Photo-assisted Li/Zn-air batteries and supercapacitors: material design, working mechanism and challenges

In recent years, photo-powered energy storage devices have attracted considerable research attention due to their potential applications in smart electronics. In this review, we present a comprehensive summary of recent developments in two distinct but highly promising energy storage technologies, photo-assisted metal-air batteries and photo-supercapacitors. The section on metal-air batteries primarily describes the electrochemical performance of Zn-air and Li-air systems, innovative photo-electrode designs, and mechanisms that enhance oxygen evolution and reduction reactions. A brief discussion is also provided of other metal-air systems, including Mg, Fe, and Al.
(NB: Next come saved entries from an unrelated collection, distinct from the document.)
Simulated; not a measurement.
{"formula": "NH4V(NH3)O(PO4)", "space_group": "P2_1", "property": "band gap", "method": {"name": "HSE06, without phonons or spin–orbit coupling", "program": "dft", "known_error": "In our tests on seven magnetic oxides of Ti or V, HSE06's gap was 0.9 to 2.2 eV wider than the measured one."}, "notes": ["The least direct gap is taken within one spin.", "HSE06's band edges were sought on its k-mesh, at points where the ground state's bands lie at or near their edges, and where its own levels pointed to a narrower gap. So a place that symmetry doesn't fix is usually taken from those bands, and is only rough.", "Excitations within a partly filled d shell can absorb light far below this gap.", "Coordinates of k are in the reciprocal axes of the conventional cell.", "The remaining notes are on the crystal's structure and ground state.", "r²SCAN+U+rVV10 can choose the wrong magnetic order, or give one to a crystal that really has none.", "A U can give moments to a compound with one d electron that really has none, as it does the metal SrVO₃, and VO₂, whose ions really pair."], "caution": "The crystal's structure or ground state is in some doubt; see the notes after the results.", "values": {"band_gap_eV": 4.22, "gap_type": "indirect, but nearly direct", "valence_top_at": "near k = (0, 0.29, 0.5)", "conduction_bottom_at": "zone-boundary point k = (0, 0, 0.5)", "least_direct_gap_eV": 4.24, "least_direct_gap_at": "near k = (0, 0.23, 0.5)", "sizes_of_the_largest_moments_within_atomic_spheres_μB": {"V": 0.71, "O": 0.1}}, "structure": {"cell": {"a": 6.727, "b": 4.869, "c": 8.317, "beta": 90.19}, "sites": [["V", "2a", 0.1472, 0, 0.3364], ["P", "2a", 0.1293, 0.0453, 0.7242], ["O", "2a", 0.0323, 0.7182, 0.1894], ["O", "2a", 0.0782, 0.7394, 0.7258], ["O", "2a", 0.1214, 0.1679, 0.5499], ["O", "2a", 0.3282, 0.1426, 0.245], ["O", "2a", 0.3334, 0.0849, 0.7991], ["N", "2a", 0.3333, 0.5652, 0.9837], ["N", "2a", 0.3351, 0.6898, 0.4396], ["H", "2a", 0.2052, 0.5927, 0.0502], ["H", "2a", 0.2608, 0.5191, 0.4774], ["H", "2a", 0.3479, 0.7272, 0.9057], ["H", "2a", 0.3243, 0.3865, 0.9163], ["H", "2a", 0.437, 0.6328, 0.3546], ["H", "2a", 0.4134, 0.7566, 0.5371], ["H", "2a", 0.4522, 0.5568, 0.0611]], "relaxed_in": "r²SCAN+U+rVV10 (U = 1 eV on V)", "starting_structure": "a measured one from the Crystallography Open Database"}, "ground_state": {"method": "r²SCAN+U+rVV10", "program": "dft", "energy_above_hull_meV_per_atom": 0, "band_gap_eV": 2.54, "magnetic_order": "ferromagnetic", "kind_of_order_is_decided_in_this_method": false}, "notes_on_the_results": {"notes": ["Both edges belong to the majority spin.", "The remaining notes are on the crystal's structure and ground state.", "The magnetic order is undecided, since the lowest states are too close to rank with confidence."]}, "run_times": {"this_property": ["HSE06 single point with band energies (32 atoms, 45 k-points, bands at 9 k-points, spin-polarised): 88 s on 16 vCPUs (AMD EPYC)."]}}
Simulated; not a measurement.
{"formula": "TlZnBe3F9", "space_group": "P-6c2", "property": "band gap", "method": {"name": "HSE06, without phonons or spin–orbit coupling, but for the values that name the coupling", "program": "dft", "known_error": "In our tests on ten halides of Tl or Pb, HSE06 without spin–orbit coupling missed the measured gap by 0.3 eV on average, either way."}, "notes": ["The change that spin–orbit coupling makes to the gap is from HSE06 made self-consistent with it.", "In our tests on five halides of Tl or Pb, HSE06's gap with the coupling was 0.4 to 1.0 eV narrower than the measured one."], "structure": {"cell": {"a": 6.674, "c": 9.661}, "sites": [["Tl", "2a", 0, 0, 0], ["Zn", "2c", "1/3", "2/3", 0], ["Be", "6k", 0.4549, 0.057, 0.25], ["F", "6k", 0.4259, 0.2782, 0.25], ["F", "12l", 0.0818, 0.4203, 0.119]], "relaxed_in": "r²SCAN", "starting_structure": "a guess, made by putting other elements into another crystal's structure, and relaxing or resizing it with learned potentials"}, "values": {"band_gap_eV": 6.46, "gap_type": "indirect", "valence_top_at": "K", "conduction_bottom_at": "Γ", "least_direct_gap_eV": 6.53, "least_direct_gap_at": "Γ", "band_gap_with_spin_orbit_eV": 6.21, "least_direct_gap_with_spin_orbit_eV": 6.29}, "ground_state": {"method": "r²SCAN", "program": "dft", "energy_above_hull_meV_per_atom": 0, "band_gap_eV": 5.64, "band_gap_with_spin_orbit_eV": 5.37, "magnetic_order": "none"}, "run_times": {"this_property": ["HSE06 single point with band energies (28 atoms, 18 k-points, bands at 2 k-points): 31 s on 16 vCPUs (Intel Xeon).", "HSE06 single point (28 atoms, 18 k-points): 18 s on 16 vCPUs (Intel Xeon).", "HSE06+SOC single point (28 atoms, 18 k-points): 3.5 min on 16 vCPUs (Intel Xeon).", "Together these used 69 vCPU-minutes."]}}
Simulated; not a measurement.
{"formula": "Cs2CeCd3F12", "space_group": "R-3m", "property": "refractive index and optical absorption", "method": {"name": "r²SCAN by independent particles, moved to HSE06's gap, without excitons, local fields, phonons or spin–orbit coupling", "program": "dft", "known_error": "In our tests on 54 crystals with direct gaps over 1.2 eV, it missed the refractive index measured below the gap by 3% on average, while Abbe numbers were about a quarter too high, and absorption near the edge was often only half the measured."}, "notes": ["The onsets share the error of HSE06's gap. In our three tests on gaps that end in an empty f level, HSE06 without spin–orbit coupling lay 0 to 1.1 eV above the measured optical gap.", "The remaining notes are on the crystal's structure and ground state.", "The gap of a halide in r²SCAN is typically 25 to 35% too narrow, by our tests."], "caution": "Some of these results are doubtful; see the notes after them.", "structure": {"cell": {"a": 7.966, "c": 20.972}, "sites": [["Cs", "6c", 0, 0, 0.4088], ["Ce", "3a", 0, 0, 0], ["Cd", "9d", 0.5, 0, 0.5], ["F", "18h", 0.1291, 0.8709, 0.9416], ["F", "18h", 0.1386, 0.8614, 0.1874]], "relaxed_in": "r²SCAN", "starting_structure": "a calculated one from the Alexandria database"}, "values": {"refractive_index_at_long_wavelengths": 1.47, "electronic_permittivity": 2.15, "refractive_index_at_589_nm": 1.48, "birefringence_at_long_wavelengths": 0.002, "birefringence_at_589_nm": 0.001, "abbe_number": 46, "onset_of_direct_absorption_at_1_per_μm_eV": 4.14, "onset_above_band_gap_eV": 1.17, "onset_of_direct_absorption_at_10_per_μm_eV": 5.34, "direct_absorption_at_589_nm_per_μm": 0, "efficiency_of_an_ideal_solar_cell_0.5_μm_thick_by_direct_absorption_percent": 0.2}, "ground_state": {"method": "r²SCAN", "program": "dft", "energy_above_hull_meV_per_atom": 93, "magnetic_order": "none"}, "notes_on_the_results": {"notes": ["Every transition is moved up by 1.79 eV, which makes the least direct gap 2.96 eV, as in HSE06. That is also its band gap.", "The transition across r²SCAN's least direct gap, at Γ, is forbidden or nearly so: its Kane energy 2|p|²/m is under 0.01 eV. No transition at that point up to 3.0 eV higher has a mean Kane energy of 1 eV.", "Direct absorption that is under 1 per μm, but can still matter in a thick piece, begins at the least direct gap of 2.96 eV.", "Up to 10 eV, the mean ε₂, smoothed by 0.1 eV, has peaks of 0.60 at 5.4 eV, 0.44 at 6.0 eV, 0.85 at 7.1 eV and 1.2 at 8.2 eV.", "Sunlight (AM1.5G) offers 2.1 mA/cm² above the band gap of 2.96 eV, of which a film 500 nm thick on a mirror, with no reflection at its front, absorbs 0.1. With only the radiative loss of a perfect absorber with that gap, a film's efficiency would be 0.2%. That is as uncertain as the absorption near the edge.", "The shift exceeds the gap that it corrects, so the strength of the absorption near the edge is uncertain. r²SCAN misplaces the f levels of Ce, so the transitions from or to them are unreliable.", "Spin–orbit coupling, which is left out, narrows the band gap by 0.07 eV, and may move the onsets by as much."]}, "run_times": {"this_property": ["HSE06 single point with band energies (18 atoms, 50 k-points, bands at 2 k-points): 2.9 min on 16 vCPUs (Intel Xeon).", "r²SCAN single point with independent-particle optics (18 atoms, 4×4×4 k-mesh, 172 bands, k·p interpolation between the k-points): 3.0 min on 4 vCPUs (Intel Xeon).", "r²SCAN single point with independent-particle optics (18 atoms, 4×4×4 k-mesh, 1 k-point for the optics, 38 empty bands): 82 s on 4 vCPUs (Intel Xeon).", "Together these used 63 vCPU-minutes."]}}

In contrast, the section on photo-supercapacitors explores recent advancements in light-driven charge storage, electrode materials, and device architectures, presenting a comparative performance analysis of materials such as metal oxides, sulfides, and perovskites. Various critical challenges, including material stability, efficiency under varying light conditions, and scalability, are also thoroughly examined. Despite their different working principles, both technologies hold great potential to increase energy efficiency and sustainability through the use of photo-assisted processes. The purpose of this review is to bridge existing knowledge gaps and propose future directions for research in these emerging fields. A comprehensive summary of recent developments in photo-assisted metal-air batteries (MABs) and photo-supercapacitors (SCs) are demonstrated based on materials design, working mechanism, and prospects.